Ball size also affects bearing speed. Within a given dimensional series, a smaller ball diameter results in a lower operating temperature and higher speeds, due to its smaller mass. Smaller ball diameter also generates higher bearing stiffness due to the increased number of balls. Finally, design of the bearing raceway curvatures can impact spindle speed and performance. To satisfy the constant demand for increased speeds, manufacturers are modifying the internal designs to create optimal performance in the relationship between the balls and the raceway.

Precision cylindrical roller bearings - which are usually combined with angular contact thrust precision bearings - are found in machine designs where rigidity and high radial load are required. Depending on speed and load requirements, precision cylindrical roller bearings can be found in single-row or double-row designs, and with tapered or non-tapered bores. Angular contact precision thrust bearings are available in varying contact angles.

Beyond basic bearing design, material also plays a significant role in bearing performance. Hybrid bearings, or bearings made with steel rings and ceramic rolling elements, have become popular. The most widely used ceramic material for the bearing balls is silicon nitride - Si3N4 - which offers multiple benefits. Essentially, ceramic balls create lower temperatures in higher speed applications, thus extending the range of historical speeds and extending the life of the bearing. While ceramic rolling elements are the strong trend for machine tool applications, they still suffer from negative publicity. The most common myth is that the ceramic balls are brittle and shatter upon impact during a spindle crash. In reality, these balls are comprised of silicon nitride, which is ideally suited for the balls of a bearing. While other ceramic ball materials have experienced failures, examination of failed hybrid bearings with silicon nitride balls has shown virtually no damage to the balls because they are extremely resilient.

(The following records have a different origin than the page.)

With four different tenths of the k-points left out of the fit, though never the two at the edges, the conductivity mass is 1.324, 1.322, 1.345 and 1.313. Its largest change, 0.021 mₑ, is taken as the error from the sampling.

For electrons at 300 K, BoltzTraP2 returned these densities and conductivities, with σ/τ in 10¹⁶ S/(m s):

| Fermi level into the band (eV) | Electrons per cm³ | xx | xy | xz | yy | yz | zz |
| --- | --- | --- | --- | --- | --- | --- | --- |
| −0.285 | 1.22×10¹⁶ | 0.0068 | 0.0005 | −0.0001 | 0.0026 | 0.0006 | 0.0015 |
| −0.265 | 2.64×10¹⁶ | 0.0148 | 0.0012 | −0.0001 | 0.0056 | 0.0014 | 0.0032 |
| −0.245 | 5.73×10¹⁶ | 0.0322 | 0.0026 | −0.0003 | 0.0120 | 0.0030 | 0.0069 |
| −0.225 | 1.24×10¹⁷ | 0.0698 | 0.0056 | −0.0007 | 0.0261 | 0.0066 | 0.0149 |
| −0.205 | 2.69×10¹⁷ | 0.1512 | 0.0121 | −0.0014 | 0.0565 | 0.0143 | 0.0323 |
| −0.185 | 5.84×10¹⁷ | 0.3276 | 0.0262 | −0.0031 | 0.1225 | 0.0310 | 0.0701 |
| −0.165 | 1.26×10¹⁸ | 0.7098 | 0.0568 | −0.0067 | 0.2655 | 0.0671 | 0.1518 |
| −0.145 | 2.74×10¹⁸ | 1.5368 | 0.1230 | −0.0144 | 0.5748 | 0.1453 | 0.3288 |
| −0.125 | 5.93×10¹⁸ | 3.3230 | 0.2656 | −0.0313 | 1.2429 | 0.3144 | 0.7113 |
| −0.105 | 1.28×10¹⁹ | 7.1649 | 0.5713 | −0.0675 | 2.6800 | 0.6787 | 1.5356 |
| −0.085 | 2.75×10¹⁹ | 15.3550 | 1.2183 | −0.1452 | 5.7437 | 1.4587 | 3.2992 |
| −0.065 | 5.87×10¹⁹ | 32.4907 | 2.5508 | −0.3093 | 12.1540 | 3.1050 | 7.0186 |

Between those rows, the 1.0×10¹⁷ electrons per cm³ of a net doping of 10¹⁷ have this σ/τ, in the same unit:

```
    0.056133     0.004495    -0.000527
    0.004495     0.020995     0.005304
   -0.000527     0.005304     0.012004
```

Dividing by ne²/mₑ = 0.2818, also in that unit, gives 1/m in 1/mₑ:

```
    0.19920     0.01595    -0.00187
    0.01595     0.07451     0.01882
   -0.00187     0.01882     0.04260
```

Its principal masses are 5.0 along [1 0 0], 12 along (−0.11, 0.89, 0.44) and 30 along [0 −1 1]. The conductivity mass of grains side by side is their harmonic mean, 9.48 mₑ. The Fermi level lies 0.231 eV from the edge, inside the gap, where one parabolic band of free electrons would hold 3.34×10¹⁵ per cm³. The density-of-states mass is therefore (1.00×10¹⁷/3.34×10¹⁵)^(2/3) = 9.64 mₑ.

With four different tenths of the k-points left out of the fit, though never the two at the edges, the conductivity mass is 9.548, 9.605, 9.605 and 9.419. Its largest change, 0.12 mₑ, is taken as the error from the sampling. BoltzTraP2's four fits and sums, for both carriers, took 23 s on 4 CPUs (Intel Xeon).

Hotter carriers reach further from the edge, where a band is no longer a parabola and other valleys begin:

| Carriers | T (K) | Lightest | Middle | Heaviest | Conductivity mass | Density-of-states mass |
| --- | --- | --- | --- | --- | --- | --- |
| holes | 300 | 0.733 | 1.76 | 2.98 | 1.32 | 1.46 |
| holes | 600 | 1.42 | 1.78 | 5.15 | 2.06 | 1.69 |
| holes | 900 | 2.02 | 2.48 | 8.08 | 2.94 | 1.81 |
| electrons | 300 | 4.97 | 12.2 | 29.9 | 9.48 | 9.64 |
| electrons | 600 | 8.48 | 19.3 | over 30 | 15.7 | 8.15 |
| electrons | 900 | 12.7 | 26.3 | over 30 | 22.7 | 7.21 |

### The undoped crystal

A band holds carriers as N = 2(m kT/2πħ²)^(3/2) levels at its edge would, with m the density-of-states mass above. Heat then excites nᵢ = √(N_c N_v) exp(−E_g/2kT) of each kind. The gap is 1.843 + 1.152 = 2.995 eV, with the correction from the dielectric-dependent hybrid of r²SCAN, and is kept at its value for atoms at rest. Hybrids differ in how much exact exchange they mix in, and so in the gap. In the calculation of this polymorph's optics, HSE06 widens it by 2.498 − 1.830 = 0.668 eV. That would multiply nᵢ at 300 K by exp((1.152 − 0.668) eV/2kT), which is about 12000, and shows how uncertain nᵢ is.

| T (K) | N_c (per cm³) | N_v (per cm³) | E_g/2kT | nᵢ (per cm³) | Fermi level above the valence top (eV) |
| --- | --- | --- | --- | --- | --- |
| 300 | 7.51×10²⁰ | 4.44×10¹⁹ | 57.93 | 1.27×10⁻⁵ | 1.461 |
| 600 | 1.65×10²¹ | 1.56×10²⁰ | 28.96 | 1.34×10⁸ | 1.437 |
| 900 | 2.53×10²¹ | 3.17×10²⁰ | 19.31 | 3.68×10¹² | 1.417 |

### The Hall effect

With one kind of carrier alone, a Hall measurement gives n/r in place of the carriers' density n. With one time between collisions, the factor r is 1 for a single parabolic band, and departs from it where bands are warped or where light and heavy carriers conduct together. The sums were taken on a mesh of 75×63×33. For each carrier, S is the sum of v²(−∂f/∂E) along an axis, in 1/mₑ, and A is that of the slopes times the band's curvature in the plane of two axes, in 1/mₑ². For a field along axis 3, r₃ = A₁₂/(S₁S₂), and likewise for the others. None is given where the carriers would have to move along an axis with a mass over 3, since they would hop. A time that changes with energy would raise r. The fit and these sums took 9 s on 16 CPUs (AMD EPYC).

For holes, axes 1, 2 and 3 lie along [0 1 1], (0.99, −0.15, 0.08) and (0.16, 0.88, −0.44).

| T (K) | Per cm³ | S₁ | S₂ | S₃ | A₂₃ | A₁₃ | A₁₂ | r₁ | r₂ | r₃ |
| --- | --- | --- | --- | --- | --- | --- | --- | --- | --- | --- |
| 300 | 10¹⁷ | 1.364 | 0.5670 | 0.3360 | 0.1834 | 0.4700 | 0.6902 | 0.96 | 1.03 | 0.89 |
| 300 | 10¹⁹ | 1.335 | 0.5700 | 0.3302 | 0.1813 | 0.4519 | 0.6765 | 0.96 | 1.03 | 0.89 |
| 300 | 10²⁰ | 1.097 | 0.5877 | 0.2840 | 0.1608 | 0.3150 | 0.5546 | 0.97 | 1.01 | 0.86 |
| 600 | 10¹⁷ | 0.6990 | 0.5584 | 0.1994 | 0.1089 | 0.1832 | 0.3453 | 0.99 | 1.32 | 0.89 |
| 600 | 10¹⁹ | 0.6871 | 0.5582 | 0.1969 | 0.1075 | 0.1781 | 0.3391 | 0.99 | 1.32 | 0.88 |
| 600 | 10²⁰ | 0.5888 | 0.5555 | 0.1766 | 0.09609 | 0.1379 | 0.2879 | 1.00 | 1.34 | 0.88 |
| 900 | 10¹⁷ | 0.4011 | 0.4877 | 0.1323 | 0.06703 | 0.08845 | 0.1925 | 1.07 | 1.69 | 0.98 |
| 900 | 10¹⁹ | 0.3959 | 0.4869 | 0.1311 | 0.06635 | 0.08666 | 0.1898 | 1.07 | 1.69 | 0.99 |
| 900 | 10²⁰ | 0.3521 | 0.4793 | 0.1215 | 0.06043 | 0.07197 | 0.1673 | 1.08 | 1.71 | 0.99 |

### Limits

A mass's error bar is its largest change when a tenth of the k-points is left out of the fit. That covers the sampling alone, and not the functional or the model. Spin–orbit coupling is left out of S19, though heavy elements make up much of a band edge in the run that relaxed the cell, so that side's mass is uncertain. No Boltzmann mobility is given for holes. It would need the static permittivity and the elastic constants of this cell from DFT. No Boltzmann mobility is given for electrons. The electrons' conductivity mass is over 3 electron masses, so they would go only about an atomic spacing between collisions, and band transport doesn't describe them. Whether the crystal can be doped is a question for its defects.

## Thermoelectric transport in Sc2SnI8 (S19)

The bands are VASP's, in r²SCAN, with a Hubbard U where the polymorph has one.

The values are those of state S19, which stands for the polymorph. The bands, and any rates of scattering, are those of the calculation of the carriers.

### From the bands alone

The Seebeck coefficient S is the mean entropy that a carrier takes with it, over its charge. It depends on how the time between collisions changes with energy, and not on its size, so with few carriers, all of one kind, the bands nearly settle it. Rigid bands are filled to each doping. Two simple models show how much it hangs on the scattering: one time for all carriers, and a rate in proportion to the density of states, as sound waves give. σ/τ is the conductivity for each second of that one time. A mean S is tr(σS)/tr σ, in which each direction counts by its conductivity, so off-diagonal terms can put it outside the three entries shown. The second model's rate can turn the sign of S, which is that model's doing and no prediction. Where heat excites about as many carriers as the doping gives, electrons and holes cancel in S, which then hangs on the gap and on the ratio of their times.

The Seebeck coefficient of Sc2SnI8 (S19) from its bands alone, for grains side by side. Solid lines give every carrier the same time between collisions, and dotted ones a rate of scattering in proportion to the density of states. Where the carriers are too heavy for bands, the values are only formal.

With holes, BoltzTraP2's sums give the following, with S in μV/K:

| T (K) | Net doping per cm³ | Fermi level into the band (eV) | S xx | S yy | S zz | Mean S | Mean S in the second model | σ/τ (S/(m s)) |
| --- | --- | --- | --- | --- | --- | --- | --- | --- |
| 300 | 10¹⁷ | −0.158 | +772 | +725 | +700 | +725 | +663 | 2.13×10¹⁵ |
| 300 | 3×10¹⁷ | −0.129 | +678 | +630 | +605 | +630 | +569 | 6.38×10¹⁵ |
| 300 | 10¹⁸ | −0.098 | +574 | +527 | +501 | +527 | +465 | 2.13×10¹⁶ |
| 300 | 3×10¹⁸ | −0.069 | +480 | +432 | +407 | +432 | +371 | 6.36×10¹⁶ |
| 300 | 10¹⁹ | −0.037 | +378 | +330 | +304 | +330 | +269 | 2.10×10¹⁷ |
| 300 | 3×10¹⁹ | −0.005 | +287 | +239 | +212 | +239 | +179 | 6.12×10¹⁷ |
| 300 | 10²⁰ | +0.038 | +198 | +146 | +114 | +147 | +89 | 1.85×10¹⁸ |
| 300 | 3×10²⁰ | +0.090 | +130 | +68 | +26 | +77 | +22 | 4.26×10¹⁸ |
| 300 | 10²¹ | +0.179 | +51 | −51 | −108 | +16 | +40 | 7.18×10¹⁸ |
| 600 | 10¹⁷ | −0.380 | +861 | +793 | +760 | +806 | +755 | 1.37×10¹⁵ |
| 600 | 3×10¹⁷ | −0.323 | +766 | +698 | +665 | +711 | +660 | 4.10×10¹⁵ |
| 600 | 10¹⁸ | −0.261 | +663 | +594 | +562 | +607 | +557 | 1.37×10¹⁶ |
| 600 | 3×10¹⁸ | −0.204 | +568 | +500 | +467 | +513 | +462 | 4.09×10¹⁶ |
| 600 | 10¹⁹ | −0.141 | +465 | +396 | +363 | +409 | +359 | 1.35×10¹⁷ |
| 600 | 3×10¹⁹ | −0.082 | +370 | +302 | +268 | +316 | +266 | 3.98×10¹⁷ |
| 600 | 10²⁰ | −0.014 | +268 | +199 | +164 | +215 | +168 | 1.24×10¹⁸ |
| 600 | 3×10²⁰ | +0.059 | +176 | +105 | +64 | +127 | +89 | 3.12×10¹⁸ |
| 600 | 10²¹ | +0.175 | +64 | +9 | −61 | +36 | +31 | 6.28×10¹⁸ |
| 900 | 10¹⁷ | −0.625 | +884 | +831 | +794 | +844 | +807 | 9.59×10¹⁴ |
| 900 | 3×10¹⁷ | −0.540 | +790 | +737 | +699 | +749 | +712 | 2.88×10¹⁵ |
| 900 | 10¹⁸ | −0.446 | +686 | +633 | +596 | +645 | +608 | 9.58×10¹⁵ |
| 900 | 3×10¹⁸ | −0.361 | +591 | +538 | +501 | +551 | +514 | 2.87×10¹⁶ |
| 900 | 10¹⁹ | −0.267 | +487 | +434 | +397 | +447 | +410 | 9.52×10¹⁶ |
| 900 | 3×10¹⁹ | −0.181 | +393 | +340 | +302 | +352 | +316 | 2.82×10¹⁷ |
| 900 | 10²⁰ | −0.082 | +288 | +237 | +197 | +249 | +215 | 8.95×10¹⁷ |
| 900 | 3×10²⁰ | +0.017 | +191 | +144 | +98 | +156 | +127 | 2.36×10¹⁸ |
| 900 | 10²¹ | +0.158 | +73 | +57 | −16 | +54 | +38 | 5.20×10¹⁸ |

With four different tenths of the k-points left out of the fit, the mean S at 300 K and 10¹⁹ holes per cm³ is +329.9, +329.7, +328.6 and +328.2.

With electrons, which are too heavy for band transport, so that these are formal values, BoltzTraP2's sums give the following, with S in μV/K:

| T (K) | Net doping per cm³ | Fermi level into the band (eV) | S xx | S yy | S zz | Mean S | Mean S in the second model | σ/τ (S/(m s)) |
| --- | --- | --- | --- | --- | --- | --- | --- | --- |
| 300 | 10¹⁷ | −0.231 | −908 | −898 | −932 | −909 | −898 | 2.97×10¹⁴ |
| 300 | 3×10¹⁷ | −0.202 | −813 | −803 | −838 | −814 | −803 | 8.91×10¹⁴ |
| 300 | 10¹⁸ | −0.171 | −709 | −699 | −734 | −711 | −699 | 2.97×10¹⁵ |
| 300 | 3×10¹⁸ | −0.143 | −615 | −605 | −639 | −616 | −605 | 8.91×10¹⁵ |
| 300 | 10¹⁹ | −0.112 | −511 | −501 | −535 | −512 | −501 | 2.96×10¹⁶ |
| 300 | 3×10¹⁹ | −0.083 | −416 | −406 | −441 | −417 | −406 | 8.86×10¹⁶ |
| 300 | 10²⁰ | −0.051 | −312 | −301 | −336 | −313 | −303 | 2.91×10¹⁷ |
| 300 | 3×10²⁰ | −0.019 | −216 | −203 | −239 | −217 | −210 | 8.36×10¹⁷ |
| 300 | 10²¹ | +0.022 | −108 | −90 | −126 | −107 | −112 | 2.36×10¹⁸ |
| 600 | 10¹⁷ | −0.502 | −937 | −929 | −967 | −941 | −943 | 1.79×10¹⁴ |
| 600 | 3×10¹⁷ | −0.445 | −843 | −834 | −872 | −847 | −849 | 5.38×10¹⁴ |
| 600 | 10¹⁸ | −0.383 | −739 | −730 | −768 | −743 | −745 | 1.79×10¹⁵ |
| 600 | 3×10¹⁸ | −0.326 | −644 | −636 | −674 | −648 | −650 | 5.37×10¹⁵ |
| 600 | 10¹⁹ | −0.264 | −540 | −532 | −570 | −545 | −547 | 1.79×10¹⁶ |
| 600 | 3×10¹⁹ | −0.207 | −446 | −437 | −475 | −450 | −452 | 5.35×10¹⁶ |
| 600 | 10²⁰ | −0.144 | −341 | −333 | −371 | −345 | −348 | 1.76×10¹⁷ |
| 600 | 3×10²⁰ | −0.084 | −245 | −236 | −275 | −249 | −252 | 5.09×10¹⁷ |
| 600 | 10²¹ | −0.011 | −134 | −126 | −169 | −140 | −145 | 1.48×10¹⁸ |
| 900 | 10¹⁷ | −0.786 | −959 | −956 | −998 | −967 | −969 | 1.24×10¹⁴ |
| 900 | 3×10¹⁷ | −0.701 | −864 | −861 | −903 | −872 | −874 | 3.72×10¹⁴ |
| 900 | 10¹⁸ | −0.608 | −761 | −758 | −800 | −769 | −770 | 1.24×10¹⁵ |
| 900 | 3×10¹⁸ | −0.522 | −666 | −663 | −705 | −674 | −676 | 3.72×10¹⁵ |
| 900 | 10¹⁹ | −0.429 | −562 | −559 | −601 | −570 | −572 | 1.24×10¹⁶ |
| 900 | 3×10¹⁹ | −0.343 | −467 | −464 | −506 | −475 | −477 | 3.70×10¹⁶ |
| 900 | 10²⁰ | −0.249 | −363 | −360 | −403 | −371 | −373 | 1.22×10¹⁷ |
| 900 | 3×10²⁰ | −0.161 | −267 | −265 | −308 | −276 | −278 | 3.55×10¹⁷ |
| 900 | 10²¹ | −0.057 | −159 | −158 | −204 | −170 | −172 | 1.06×10¹⁸ |

With four different tenths of the k-points left out of the fit, the mean S at 300 K and 10¹⁹ electrons per cm³ is −510.6, −513.8, −511.6 and −511.5.

### Limits

The error bar on a Seebeck coefficient from the bands alone is its largest change when a tenth of the k-points is left out of the fit. That covers the sampling alone, and not the functional or the model. Spin–orbit coupling is left out of S19, though heavy elements make up much of a band edge in the run that relaxed the cell, so that side's mass is uncertain. No power factor is given for holes. It would need the static permittivity and the elastic constants of this cell from DFT. No power factor is given for electrons. The electrons' conductivity mass is over 3 electron masses, so they would go only about an atomic spacing between collisions, and band transport doesn't describe them. The electrons are so heavy that they may hop, and the Seebeck coefficient of a band then doesn't apply. The bands are taken as rigid, and as they are at 0 K. Whether the crystal can be doped so far, or survives these temperatures, isn't decided here.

Lubrication and Contamination Issues

Bearing lubrication also is critical to optimal performance, but is not easily changed. Spindle design dictates the lubrication methods - greased bearings, oil-air lubrication systems or oil-jet lubrication systems. Oil-jet lubrication systems offer the fastest speeds, with oil-air a close second and grease lubrication last. The lubrication method is really determined by the application requirement and the resulting machine choice. If greased bearings are required, there are new alternatives being offered to meet the increased speed requirements. These new greases are optimized for service life, temperature range, running torque and high-speed stability.

However, minimizing contamination may be the most important day-to-day requirement that is under the control of the moldmaker. While bearing appearance may be very rugged, they are the most sensitive element of machine performance. At the rpm's required from many applications, a microscopic amount of contamination can result in pitting in the raceways that can lead to catastrophic failure. The cleanliness, temperature control and maintenance of a machine will have a direct impact on machine performance. This is especially critical when rebuilding or refurbishing a spindle. Bearing installation on rebuilt spindles is the most susceptible time for potential future failures. The moldmaker should insure the use of a qualified rebuilder with a clean room, or if doing the rebuild in-house, take every precaution to eliminate any contamination.

When making a purchasing decision, the moldmaker must understand the application requirements in order to obtain top performance from their investment. Not all machines are created equal for every application. When it comes time to maintain your investment, understanding your choices also is critical. Maintaining a clean, temperature-controlled environment is essential for machine performance. It is ideal to replace the original machine with the original components. However, sometimes application needs change, and understanding the modification options of the changing technology may help you reach additional optimization of existing machines. By combining the elements of basic bearing design, material enhancements, lubrication options and controlling contamination, the maximum permissible speed of machine tool spindles could be increased by 20 to 30 percent.